The Klippel automated method and Spinorama charting tell you a LOT about the speaker but there are still differences that you can hear which must somehow be buried in the fine detail of these measurements. The measurements don't seem to properly weight all the features that a human listener seeks in the sound.
For example, take two Revel speaker models which look quite similar on the spinorama and listeners will be able to hear distinct differences. ( Revel uses spinorama to optimize their sound, which is why I picked them for the example - there are surely Revel models which look very similar on spinoramae )
Likely whatever the human listener is hearing CAN be measured - these factors are probably somewhere in the data - but bringing them out to view on a chart is so far an inexact science.

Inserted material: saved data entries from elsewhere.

Estimates, from a fitted model

V0.41Rb0.59Se2 [P6_3/mmc, no. 194] datasheet
ML-estimated elastic constant C11 (typ.): 33.4 GPa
Neural-network predictions for known or invented materials

monolayer BiOBr/Pb(110)
functional: ML-r2SCAN+rVV10 with HSE06 band edges
remark: this method failed a lab check
electron barrier: -0.46 eV

monolayer MoSe$_{2}$/Ti(10-10)
functional: ML-r2SCAN+rVV10 with HSE06 band edges
remark: this method failed a lab check
electron barrier: 0.98 eV

monolayer MoSe$_{2}$/Ta$_{2}$Se
functional: ML-r2SCAN+rVV10 with HSE06 band edges
remark: this method failed a lab check
electron barrier: 0.29 eV

monolayer WS$_{2}$/TiSe$_{2}$
functional: ML-r2SCAN+rVV10 with HSE06 band edges
remark: this method failed a lab check
electron barrier: 1.60 eV

monolayer BiOI/Y(0001)
functional: ML-r2SCAN+rVV10 with HSE06 band edges
remark: this method failed a lab check
electron barrier: -0.76 eV

monolayer PtTe$_{2}$/VTe$_{2}$
functional: ML-r2SCAN+rVV10 with HSE06 band edges
remark: this method failed a lab check
electron barrier: 0.75 eV

monolayer GaS/Re(10-10)
functional: ML-r2SCAN+rVV10 with HSE06 band edges
remark: this method failed a lab check
electron barrier: 0.89 eV

monolayer SnS$_{2}$/Au(110)
functional: ML-r2SCAN+rVV10 with HSE06 band edges
remark: this method failed a lab check
electron barrier: 0.16 eV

Predictions of a model fitted to DFT.

## Ti$_{2}$PoO$_{6}$ (space group P$\bar{1}$)
ML-HSE results
predicted band gap: 3.71 eV

## Ba$_{5}$V$_{3}$O$_{12}$F (space group P6$_{3}$/m)
ML-HSE results
predicted band gap: 5.76 eV

## RaCu$_{2}$BiSb (radium copper bismuth antimonide) (space group P4/nmm)
ML-HSE results
predicted band gap: 0.00 eV

## Yb$_{2}$GaAsO$_{6}$ (space group C2/m)
ML-HSE results
predicted band gap: 0.07 eV

## Pb2Y2O7 (space group Fd-3m)
ML-HSE results
predicted band gap: 2.42 eV

## Y$_{3}$InSe$_{6}$ (yttrium indium selenide) (space group Pnnm)
ML-HSE results
predicted band gap: 1.35 eV

## Y$_{2}$PNO$_{8}$ (space group P2$_{1}$/c)
ML-DD-RSH-CAM results
predicted band gap: 7.60 eV

## GeNb$_{2}$O$_{7}$ (space group Pnna)
ML-HSE results
predicted band gap: 4.06 eV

Machine-learning estimates (not first-principles results)

Q: What does ML-r2SCAN with HSE06 band edges give for a H_i center in Mn3Fe13O21 (space group Cmcm, no. 63) (remark: further charges may be stable)?
A: The (+1/0) thermodynamic transition level above the valence band edge is 1.58 eV.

# Predictions of a model fitted to DFT for real and hypothetical materials (not first-principles results)

ML-r²SCAN gives FrLiLa2O4 in Cmcm a hole effective mass of 4.9 m_e.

Learned estimates of DFT results (not calculations)

Ag3RhHfO5 in P-31m by ML-HSE06 => estimated least direct gap 2.56 eV
triclinic Cs20Zr18O in P-1 by ML-r²SCAN+rVV10 => estimated least direct gap 0.47 eV
TlF3·H2O in Cm by ML-r²SCAN+rVV10 => estimated least direct gap 2.78 eV
tetragonal ZrAlCuS4 in P4_122 by ML-r²SCAN => estimated least direct gap 0.53 eV
monoclinic CuCa2P2 in P2_1/c by ML-HSE06 => estimated least direct gap 1.26 eV
monoclinic Cr3Al2I8Br4 in P2_1/m by ML-HSE06 => estimated least direct gap 2.27 eV
tetragonal NbNa2AsN4 in I-4 by ML-HSE06 => estimated least direct gap 4.10 eV
trigonal CeCaKCl6 in P-31c by ML-HSE06 => estimated least direct gap 4.59 eV
monoclinic C8H14As2O7S2 in P2/c by ML-r²SCAN+rVV10 => estimated least direct gap 4.02 eV
tetragonal Cu2BiDyO2S2 in P4mm by ML-HSE06 (remark: 4f levels left out) => estimated least direct gap 1.71 eV
Ga3SbO7 in P-1 by ML-r²SCAN => estimated least direct gap 2.62 eV
orthorhombic CoKRbH4 in Cmcm by ML-r²SCAN => estimated least direct gap 1.36 eV
monoclinic VNa3Te3 in P2_1/c by ML-r²SCAN+rVV10 => estimated least direct gap 0.73 eV
Ag2MgPS4 in I-4 by ML-HSE06 => estimated least direct gap 2.20 eV
tetragonal Ti2Y2O5S2 in I4/mmm by ML-r²SCAN => estimated least direct gap 1.28 eV
tetragonal ZrKRb2SeBrF4 in I4mm by ML-HSE06 => estimated least direct gap 4.75 eV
Properties predicted by machine learning for real and hypothetical materials

When the TlFeSe3(011) surface [Pnma] is calculated with ML-r2SCAN+rVV10, the ionization energy is 5.0 eV. We ran ML-DD-RSH-CAM on N on O's site in C6H5K2NaO7 [P-1] (remark: further charges may be stable) and found that its acceptor ionization energy (0/-) is 5.6 eV. We ran ML-r2SCAN+rVV10 on the SiGeI2Br6(210) surface [Pnma] and found that its ionization energy is 6.8 eV. When Ca2MgCd5 [I4/mmm] is calculated with ML-r2SCAN, the predicted band gap is 0.0 eV. When a P dopant on a C site in silicon carbide (SiC) [P63mc] is calculated with ML-DD-RSH-CAM (remark: further charges may be stable), the (+/0) donor level above the valence band is 3.2 eV. When a Ca-on-Lu antisite defect in double perovskite Ca2LuNbO6 (Δμ at the growth limit of lowest defect ΔHf) is calculated with ML-r2SCAN with HSE06 band edges (remark: further charges may be stable), the defect formation energy at mid-gap is -0.1 eV. We ran ML-r2SCAN on the SiO2/Bi3W interface (remark: a learned potential made the glass; this method failed a lab check) and found that its effective work function is 4.0 eV. We ran ML-r2SCAN+rVV10 with HSE06 band edges on orthorhombic BiInO3(100) on a cubic ScF3(110) substrate and found that its barrier height for holes going from BiInO3 to ScF3 is 3.4 eV.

Compound, Symmetry, Method, Result
ordered Cs₁.₅Rb₀.₅TlBr₃, "C2/m, #12", ML-r²SCAN+rVV10, hole effective mass 5.6 m₀
Rb₃Sr₂CdCl₉, "P3̄m1, #164", ML-r²SCAN+rVV10, hole effective mass 2.95 m₀
CuV₂F₁₂, "P1, #1", ML-r²SCAN+U+rVV10, hole effective mass 27.1 m₀
Ta₄Ti₂Cu₅Pb₂O₂₀, "P2/c, #13", ML-r²SCAN+U, hole effective mass 7.4 m₀
NaSr5GeSe5, Pm, ML-r²SCAN+rVV10, hole effective mass 1.39 m₀
Tl₆CdPb₄Au₃I₃F₃₄, "Immm, #71", ML-r²SCAN, hole effective mass 5.0 m₀
Rb₂UNp₂Se₆, "C2/m, #12", ML-r²SCAN+rVV10, hole effective mass 4.0 m₀
indium(III) fluoride, "Cmcm, #63", ML-r²SCAN, hole effective mass 4.9 m₀
CsDy₂Cl₇, "Pnma, #62", ML-r²SCAN+U+rVV10, hole effective mass 4.8 m₀
Cs5AtBr4, Immm, ML-r²SCAN+rVV10, hole effective mass 2.15 m₀
B₃CN₄, "R3̄c, #167", "ML-HSE06 with spin-orbit coupling where it matters, averaged at 300 K, over all directions", ⟨mh*⟩ (HSE06) 1.15 m₀
BiScO4, Pca21, ML-r²SCAN, hole effective mass 4.2 m₀
CsRbBeF₄, "P2₁/m, #11", ML-r²SCAN, hole effective mass 9.4 m₀
Na₂CuRhF₇, "Cc, #9", ML-r²SCAN+U, hole effective mass 12.7 m₀
Cd₁₂H₈N₂O₄S, "C2/c, #15", ML-r²SCAN+rVV10, hole effective mass 1.83 m₀
HgH10C6O2, P21/c, ML-r²SCAN+rVV10, hole effective mass 2.40 m₀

Estimates, from a fitted model

# ML-estimated heat of formation [eV/atom]; ML-estimated total thermal conductivity [W/(m K)]; ML-estimated characteristic Debye temperature [K]; ML-estimated average volume per atom [Å³]; ML-estimated Hill shear modulus [GPa]
Zr2Cu3 is -0.15, 17.6, 299, 16.05, 41.0
thallium iridate is -0.9, 5.8, 320, 12.13, 67
SiFe3P3O14 is -2.3, 4.22, 538, 11.80, 48.2
GeH4N2S is -0.25, 4.29, 296, 12.14, 9.5
LaTl6 is -0.21, 21.5, 115, 28.3, 12.6
CuSn3 is -0.04, 40.1, 213, 22.9, 23.3
Sm0.5Y0.5CoO2.982 is -2.6, 3.53, 506, 10.54, 94
LuInS3 is -1.5, 2.29, 229, 23.8, 22.9
Si4Cl17 is -1.5, 1.43, 158, 29.4, 3.98
CoClO is -1.0, 6.2, 292, 15.69, 24.0
Hf0.7Zr0.3Br3.23 is -1.6, 0.84, 137, 31.3, 9.0
Sm2Ir2S7 is -1.3, 3.79, 312, 18.85, 53
GdHSe5W is -0.8, 1.08, 184, 23.1, 16.5
Co3Sn2S1.32Se0.68 is -0.34, 1.94, 320, 15.92, 54
indium(II) oxide (R3m) is -1.6, 22.1, 272, 17.60, 28.0
YbPrCuCO6 is -2.6, 2.71, 383, 11.88, 51
Nd10S14O is -2.5, 1.45, 287, 22.9, 36.0
rhenium(IV) bromide is -0.47, 1.33, 124, 29.3, 7.8
Mo3Au is 0.08, 19.9, 310, 15.92, 90
Cs7Sc2Se2Cl21 is -1.8, 0.474, 155, 30.6, 6.9
MnFeF6 is -2.7, 3.42, 349, 12.78, 27.7
calcium monophosphide is -1.2, 3.99, 409, 24.3, 33.6
Be3Sn2IF9 is -2.8, 1.28, 237, 16.07, 14.2
TbIO is -3.0, 2.86, 204, 24.0, 24.4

crystal & symmetry & theory & valence spin splitting [meV] \\
\hline
Sr$_2$BaAs$_2$ & P$\bar{3}$m1 & ML-r2SCAN+SOC & 0.00 \\
C$_{15}$H$_{15}$F$_2$NO$_3$ & P$\bar{1}$ & ML-r2SCAN+SOC & 0.00 \\
PrBaBr$_5$ & C2/c & ML-r2SCAN+SOC & 0.00 \\
AuAgSe$_3$F$_6$ & C2/m & ML-r2SCAN+SOC & 0.00 \\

Ca3Rh3Zn8 intermetallic (space group Immm) by ML-DFT (r2SCAN) → ωp 4.01 eV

A fitted model's guesses for known or invented materials:

When C16H14O2S (space group P-1) is calculated with ML-HSE, the estimated electronic band gap Eg with SOC included is 3.55 eV. When C3H9Al3BrO14P3 (space group Cc) is calculated with ML-r2SCAN+rVV10, the hole effective mass along the c axis is 9.3 mₑ. When SrMgSbF (space group P4/nmm) is calculated with ML-r2SCAN+rVV10, the band gap pressure coefficient is -7 meV/GPa. When BaPd2S3 (space group P41212) is calculated with ML-r2SCAN+rVV10, the energy of the next conduction band above the lowest one is 0.03 eV.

Surrogate-model predictions for possibly hypothetical materials (not first-principles results).

Task: estimate the ML-r²SCAN+rVV10 result for MgAg₂SiTe₄ in I4̄2m, #121 (evaluated at temperature T = 300 K).
Answer: lattice thermal conductivity κ_pure of isotopically pure material 1.01 W/m-K

Task: estimate the ML-B3LYP result for Au₂SrO₄ in I4₁/a, #88.
Answer: optical dielectric constant 5.34

Task: estimate the ML-r²SCAN with HSE06 band edges result for the TiAl₃/Si(001) interface, with Pd segregation (remark: this method failed a lab check).
Answer: barrier height Φ_Bn 0.45 eV

Q: What does ML-r²SCANh give for YAgSe₂ in P3̄m1, #164?
A: The optical dielectric constant is 7.63.

Task: estimate the ML-r²SCAN with hybrid band edges result for the Sc₀.₅Si₀.₅O₀.₇N₀.₇/4H-SiC interface (remark: a learned potential made the glass; this method failed a lab check).
Answer: electron injection barrier 1.02 eV

Q: What does ML-hybrid DFT (HSE06) give for amorphous Si₁₉.₁La₁₇.₂Sc₁.₉O₅₁.₂N₁₀.₅ (remark: a learned potential made the glass)?
A: The predicted bandgap with tail states is 4.59 eV.

Task: estimate the ML-r²SCAN+D3 result for amorphous Ga33Si22S45 (remark: a learned potential made the glass).
Answer: predicted bandgap without tail states 1.93 eV

Q: What does ML-DFT (r2SCAN) give for InGaS3 in P1?
A: The ε_elec from r2SCAN is 5.54.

A fitted model's guesses for known or invented materials (not calculations)

compound, space group, case, functional, remark, result
PdPr2SrO5, "P4/mbm, #127", "V_O×, O-rich regime", ML-r²SCAN, -, E_f 3.95 eV
β-Ga1.5Al0.5O3/β-Al0.25In0.25Ga1.5O3 interface (substrate: β-In0.25Ga1.75O3(−201)), -, -, an ML model of a dielectric-dependent hybrid + SOC, this method failed a lab check, electron barrier from the first layer into the second layer -0.17 eV
CuGe2Te3, "Immm, #71", (103) face, ML-r²SCAN+rVV10, -, workfunction 4.79 eV
Pb, "Fm-3m, #225", (111) face, ML-r²SCAN, -, workfunction 3.78 eV
Y5C3P, "C2/m, #12", (10-1) face, ML-r²SCAN, -, workfunction 3.14 eV
Nb2SbO7F, P63, -, ML-r²SCAN0, -, ε(0) 20.2
Sn2Ni2MgY, "P-3m1, #164", -, ML-r²SCAN, -, bulk modulus 93 GPa
RbNaTiO3, C2/c, -, ML-r²SCAN+U, without LO-TO splitting, highest optical phonon frequency at Γ 801 cm⁻¹
PrFrF4, "Pnma, #62", -, ML-r²SCAN+rVV10, -, ΔHf -3.89 eV/atom
Mg9Y2Sr, "R-3m, #166", -, ML-r²SCAN, -, predicted E_gap 0.00 eV
Zr4CuO8, "P3m1, #156", (0001) face, an ML model of the study of adsorption in HSE06+D4 (starting from r²SCAN+rVV10's structures), -, CO adsorption energy (HSE06+D4) -1.02 eV
orthorhombic CaTiO3(010)/tetragonal SnO2(100) junction, -, -, ML-r²SCAN+rVV10, this method failed a lab check, W_sep 1.47 J/m²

A fitted model's guesses

ML-r2SCAN, with HSE06's ε∞ predicts that delafossite PrCuO$_2$ has a static dielectric constant ε$_0$ of 11. ML-PBEsol+U predicts that pyrochlore holmium stannate has a static dielectric constant ε$_0$ of 19. ML-r2SCAN and r2SCAN+rVV10 predicts that CuAlCOBr$_4$ (P$\bar{1}$, triclinic) has a static dielectric constant ε$_0$ of 4.4. ML-DFT (r2SCAN) gives YNa(CO$_3$)$_2$ (C2/c, monoclinic) a static dielectric constant ε$_0$ of 7. ML-r2SCANh predicts that MgTiSe$_2$F$_2$ (I$\bar{4}$3m, cubic) has a static dielectric constant ε$_0$ of 18. ML-DFT (r2SCAN) predicts that MgZnZr2O6 (R3) has a static dielectric constant ε$_0$ of 19. ML-r2SCAN+U and HSE06 gives FeAsPO$_7$ (P2$_1$/m, monoclinic) a static dielectric constant ε$_0$ of 9. ML-DFT (r2SCAN) gives Mg3HfO5 (P63/mmc) a static dielectric constant ε$_0$ of 14. ML-r2SCAN+U and HSE06 predicts that SrNiMnO4 (Imma) has a static dielectric constant ε$_0$ of 13. ML-DFT (r2SCAN) predicts that Ca2LaSbO6 (Pm) has a static dielectric constant ε$_0$ of 19. ML-r2SCAN and r2SCAN+rVV10 predicts that B$_{10}$Sb$_3$Te$_6$As$_3$ (P$\bar{1}$, triclinic) has a static dielectric constant ε$_0$ of 10. ML-r2SCAN+U and HSE06 gives Li2ThZrAg2F12 (Pna21) a static dielectric constant ε$_0$ of 10. ML-r2SCAN and r2SCAN+rVV10 gives AgHgSI (Pmma, orthorhombic) a static dielectric constant ε$_0$ of 12. ML-DFT (r2SCAN) predicts that KOH·4H$_2$O (P2$_1$/c, monoclinic) has a static dielectric constant ε$_0$ of 5.4. ML-hybrid DFT (HSE06) predicts that Pb3WSe6 (R3) has a static dielectric constant ε$_0$ of 36. ML-DFT (r2SCAN) predicts that RbZn$_2$(GdO$_3$)Cl$_2$ (R32, rhombohedral) has a static dielectric constant ε$_0$ of 8. ML-r2SCAN+U and HSE06 predicts that FeNbO$_4$Cl (P2, monoclinic) has a static dielectric constant ε$_0$ of 25. ML-r2SCAN+U, with HSE06's ε∞ gives Li2NiTiO4 (Pbcm) a static dielectric constant ε$_0$ of 30. ML-r2SCAN+U, with PBEsol+U's ε∞ predicts that Mn$_4$Ti$_3$Ge$_2$O$_{18}$ (C2/m, monoclinic) has a static dielectric constant ε$_0$ of 26. ML-DFT (r2SCAN) predicts that K$_7$LaIrTa$_7$O$_{24}$ (F222, orthorhombic) has a static dielectric constant ε$_0$ of 58. ML-r2SCAN and HSE06 gives gadolinium pyrogermanate (P4$_1$2$_1$2, tetragonal) a static dielectric constant ε$_0$ of 11. ML-DFT (r2SCAN) gives Li2ZnSiO4 (Pmn21) a static dielectric constant ε$_0$ of 6.3. ML-DFT (r2SCAN) gives Sc$_5$H$_2$Cl$_3$O$_5$ (Pmmn, orthorhombic) a static dielectric constant ε$_0$ of 11. ML-hybrid DFT (HSE06) predicts that Sr$_3$HfMo$_3$O$_{14}$ (P1, triclinic) has a static dielectric constant ε$_0$ of 12.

ML estimates for materials that may not exist:

[ML-r2SCAN] RuSi2O6 (P21): saturation magnetisation μ_0M_s = 0.00 T
[ML-r2SCAN] Ta14Te2Pd4AuSe2 (P3m1): average imaginary part of the interband relative permittivity (800–2500 nm) = 37
[ML-r²SCAN+U] NiFe2(AsO4)2 (P21): ratio of bulk to shear moduli (K/G) = 2.4
[ML-r2SCAN] Hf4Ni4Bi7Sb (Pm): absorption cross section per unit volume of a small sphere in water from 700 to 1350 nm = 4.6 μm²/μm³
[ML-r²SCAN+rVV10] Mo(110)/W-terminated W2B(001) (remark: this method failed a lab check): interfacial work of adhesion (bounded above by 2γ of the metal) = 6 J/m2
[ML-r²SCAN+rVV10] amorphous Zr63Hf29Al8 oxide (remark: a learned potential made the glass): average bond distance = 2.11 Å
[ML-r2SCAN] ReCr2Rh9 (P4/mmm): reflectance (λ = 650 nm) = 72 %
[ML-r2SCAN] Cs3GeF7 (P4/mbm): speed of sound (transverse waves) = 1.5 km/s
# ML estimates for materials that may not exist (not simulated directly)

[ML-DFT (r2SCAN)] Mg3Zn3FePd16Pt in C2/m: estimated energy gap = 0.00 eV
[ML-TASK] Al2Sn2O7 in Fd-3m: estimated energy gap = 3.52 eV
[ML-r2SCAN+rVV10] RbNaAg2F4 in I222: estimated energy gap = 1.36 eV
[ML-r2SCAN+rVV10] MgSnBiSb in R3m: estimated energy gap = 0.00 eV
[ML-DFT-PBEsol] AgP in Pnma: estimated energy gap = 0.00 eV
[ML-DFT (r2SCAN)] LaCuSe2 in P-421m: estimated energy gap = 1.35 eV
[ML-DFT (r2SCAN)] Ce2Zn3Cu9As4H6Rh4 in P63/mcm: estimated energy gap = 0.00 eV
[ML-DFT-PBEsol] Co2Ga2SnAl in Cmmm: estimated energy gap = 0.00 eV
ML-r²SCAN+rVV10 predicts that I4/mmm Bi2O2Se(101) on P-3c1 Mg4Nb2O9(0001) (remark: this method failed a lab check) has a W$_{sep}$ of 1.07 J/m^2.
Machine-learning estimates for possibly hypothetical materials (not simulated directly):

Calculations on LaGa2(10-12) (P6/mmm) on top of InGaO3(0001) (P63/mmc) with ML-r²SCAN+rVV10 (remark: this method failed a lab check) yield a work of separation of 2.36 J/m2.

Calculations on NiTe2(0001) (P-3m1) on top of Sr2NI(10-14) (R-3m), coincidence cell 2 with ML-r²SCAN+rVV10 (remark: this method failed a lab check) yield a work of separation of 0.52 J/m2.

With ML-r²SCAN+rVV10, we obtain for Al(110) (Fm-3m) on top of WO3(100) (Pnma) (remark: this method failed a lab check) a work of separation of 1.70 J/m2.

With ML-r²SCAN+rVV10, we obtain for LiTl(111) (Pm-3m) on top of FePd(100) (P4/mmm) (remark: this method failed a lab check) a work of separation of 2.46 J/m2.

Calculations on Co2MnGe(111) (Fm-3m) on top of InSb(111)A (F-43m) with ML-r²SCAN+rVV10 (remark: this method failed a lab check) yield a work of separation of 2.77 J/m2.

Calculations on Al(111) (Fm-3m) on top of SrTiO3(100) (Pm-3m) with ML-r²SCAN+rVV10 (remark: this method failed a lab check) yield a work of separation of 1.46 J/m2.

Calculations on Fd-3m LaNi2(110) on Ia-3 Gd2O3(110) with ML-r²SCAN+rVV10 (remark: this method failed a lab check) yield a work of separation of 1.86 J/m2.

With ML-r²SCAN+rVV10, we obtain for R-3m PdCoO2(01-15) on Fm-3m PrN(100) (remark: this method failed a lab check) a work of separation of 2.20 J/m2.

With ML-r²SCAN+rVV10, we obtain for Pnma PdGe(011) on Fm-3m TaN(100) (remark: this method failed a lab check) a work of separation of 1.70 J/m2.

Calculations on SrCl2(110) (Fm-3m) on top of SnO2(100) (P42/mnm) with ML-r²SCAN+rVV10 (remark: this method failed a lab check) yield a work of separation of 0.55 J/m2.

Calculations on Pnma NdGaO3(001) on P63/mmc MoTe2(0001) with ML-r²SCAN+rVV10 (remark: this method failed a lab check) yield a work of separation of 0.42 J/m2.

Calculations on VH2(111) (Fm-3m) on top of CaMg2Bi2(0001) (P-3m1) with ML-r²SCAN+rVV10 (remark: this method failed a lab check) yield a work of separation of 0.76 J/m2.

With ML-r²SCAN+rVV10, we obtain for Fm-3m ScB12(110) on Pm-3m LaMg(100), fit 2 (remark: this method failed a lab check) a work of separation of 3.66 J/m2.

Calculations on Na(100) (Im-3m) on top of Cu2CdSiSe4(010) (Pmn21) with ML-r²SCAN+rVV10 (remark: this method failed a lab check) yield a work of separation of 0.66 J/m2.

Calculations on ZrGe2(001) (Cmcm) on top of Ca2GeO4(010) (Pnma) with ML-r²SCAN+rVV10 (remark: this method failed a lab check) yield a work of separation of 1.11 J/m2.

With ML-r²SCAN+rVV10, we obtain for ZrC(100) (Fm-3m) on top of Bi2Sn2O7(110) (Fd-3m) (remark: this method failed a lab check) a work of separation of 1.09 J/m2.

The spinorama coupled with the Klippel robot seems to be the best tool so far.... but it is based on steady state measurement, and it would be good to also know more about speaker behavior in the time domain; after all music has lots of short duration events in it and characterizing the speakers behavior in regard to these signals would likely add quite a bit to overall characterization of the speakers sound.
Waterfall plots kind of start down this road but present almost too much data, data for which we don't really have proper analysis methods. You can see resonances and gross stored-energy problems but I think there is a lot more we need to know about this facet of speaker behavior- how does it respond to short duration events at various frequencies and at various output levels. Some new methods are needed.